Suva, Jan 11 | Fiji has suffered huge infrastructure damages due to tropical cyclone Cody, especially in the western side of Viti Levu, the country’s main island, and some parts of the central division causing power blackouts.
Energy Fiji Limited (EFL) Chief Executive Hasmukh Patel said on Tuesday that the cyclone has brought continuous heavy rain and floods, thus causing infrastructure damages, reports Xinhua news agency.
Patel said some power lines are still down and Fijians are urged to stay away from them and alert the EFL as soon as possible to avoid accidents and death.
According to the Ministry of Education, schools will remain closed until they receive clearance from the National Disaster Management Office that it was safe to reopen, as 58 schools are being used as evacuation centres and will need to be decontaminated once the weather has improved and the situation was cleared by the Ministry of Health.
Some parts of Labasa in Vanua Levu, the second largest island in Fiji, remain flooded as a result of the heavy rain.
The National Weather Office has forecasted occasional heavy rain for the northern side as the threat of further flooding still remains.
Meanwhile, the majority of shops in Nadi, Fiji’s third-largest city on the western side of Viti Levu, remained closed on Tuesday.
Nadi’s Chamber of Commerce President Ram Raju said a few shop owners that are in town are cleaning mud and debris.
Teams from the National Disaster Management Office are continuing their visits to flood-affected areas, said Minister for Disaster Management Inia Seruiratu.
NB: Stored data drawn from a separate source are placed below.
# Learned estimates of DFT results for materials that may not exist (not calculations)

ML-r2SCAN+rVV10 run on SrSe(100) (Fm-3m)/NbSe2(0001) (P63/mmc) interface (remark: this method failed a lab check) finished: work of separation W_sep = 0.44 J/m²
ML-r2SCAN with hybrid band edges run on amorphous Sr0.5Tm0.5O1.71N0.19 on GaN (remark: a learned potential made the glass; this method failed a lab check; 4f levels left out) finished: conduction-band offset ΔEc (Sr0.5Tm0.5O1.71N0.19 relative to GaN) = 1.53 eV
an ML model of a dielectric-dependent hybrid + SOC run on β-Al1.25In0.25Ga0.5O3/β-(AlxGa1−x)2O3 (x = 0.125) heterojunction, strained to β-Ga2O3 (001) (remark: this method failed a lab check) finished: VBO (β-Al1.25In0.25Ga0.5O3 − β-Al0.25Ga1.75O3) = -0.22 eV
ML-r2SCAN run on hexagonal Mg4BPt8C (P63mc, #186) finished: ωp = 3.30 eV
ML-r2SCAN+rVV10 with HSE06 band edges run on CaS (Fm-3m), Ca vacancy, in the growth that favours it most (remark: further charges may be stable) finished: formation energy with the Fermi level at midgap = 1.32 eV
ML-r2SCAN+rVV10 run on bilayer AuGaS3 (remark: this method failed a lab check) finished: ideal work of separation = 0.268 J/m²
ML-r2SCAN+rVV10 run on tetragonal Mn2SnLa4 (I-42d, #122) finished: formation energy per atom = -0.24 eV atom⁻¹
ML-r2SCAN run on tetragonal FeTa2 (I4/mmm, #139), (001) surface finished: E_vac − EF = 4.12 eV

Neural-network predictions for real and hypothetical materials.

In5CuSe4S4 [P-42m], temperature: 300 / ML-r2SCAN+rVV10 / average LTC at 300 K excluding isotope scattering, from r2SCAN Boltzmann transport calculations 4 W/(m K)
VY3O7 [C2/m], temperature: 300 / ML-r²SCAN / average LTC at 300 K excluding isotope scattering, from r2SCAN Boltzmann transport calculations 2.2 W/(m K)
CaFeO4 (calcium ferrate(VI)) [C2/m], at T = 300 K / ML-r2SCAN+U / kL (no isotope scattering) 5 W/(m K)
CuLi3O2 [P6_3], at T = 300 K / ML-r²SCAN / kL (no isotope scattering) 4 W/(m K)
CrO3 [P21/c], at 300 K / ML-r2SCAN+rVV10 / kL (no isotope scattering) 2.0 W/(m K)
GaFe2AgSe4 [I-42m], at T = 300 K / ML-r2SCAN+rVV10 / kL (no isotope scattering) 2.4 W/(m K)
Sc6PdO12 [P3m1], at T = 300 K / ML-r²SCAN / kL (no isotope scattering) 4 W/(m K)
Ag9Tb6Cs3Te5Se10 [P-4], at T = 300 K / ML-r2SCAN+rVV10 / kL (no isotope scattering) 0.6 W/(m K)
Nb4SrO11 [P6_322] / ML-r²SCAN / average LTC at 300 K excluding isotope scattering, from r2SCAN Boltzmann transport calculations 1.8 W/(m K)
YOBr [Pnna], at 300 K / ML-r²SCAN / kL (no isotope scattering) 4 W/(m K)
FeSi6P4 [P1], at T = 300 K / ML-r²SCAN / kL (no isotope scattering) 36 W/(m K)
La2CoSbRhSeO12 [P-1], at T = 300 K / ML-r2SCAN+U / kL (no isotope scattering) 5 W/(m K)
OsGe [P2_13] / ML-r²SCAN / average LTC at 300 K excluding isotope scattering, from r2SCAN Boltzmann transport calculations 9 W/(m K)
ZnSr2AsP [Cmc2_1], at T = 300 K / ML-r²SCAN / kL (no isotope scattering) 1.9 W/(m K)
Fr2TeSe4 [I4/m] / ML-r2SCAN+rVV10 / average LTC at 300 K excluding isotope scattering, from r2SCAN Boltzmann transport calculations 0.6 W/(m K)
C2H4NaO6P [P2/c], temperature: 300 / ML-r²SCAN / average LTC at 300 K excluding isotope scattering, from r2SCAN Boltzmann transport calculations 1.3 W/(m K)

With no figure on the damage, Seruiratu said they will visit areas impacted by the cyclone this week to assess the level of assistance required.
Motorists are also urged to be aware of possible falling rocks, landslides and debris on the roadway amidst heavy rain, and people are advised not to swim, drive or walk in floodwaters.
The Category 1 storm left one person dead, caused widespread flooding which forced about 2,000 people to flee their homes and seek shelter at 110 evacuation centres activated across Fiji at the height of the storm.
The cyclone season in Fiji is between November to April every year.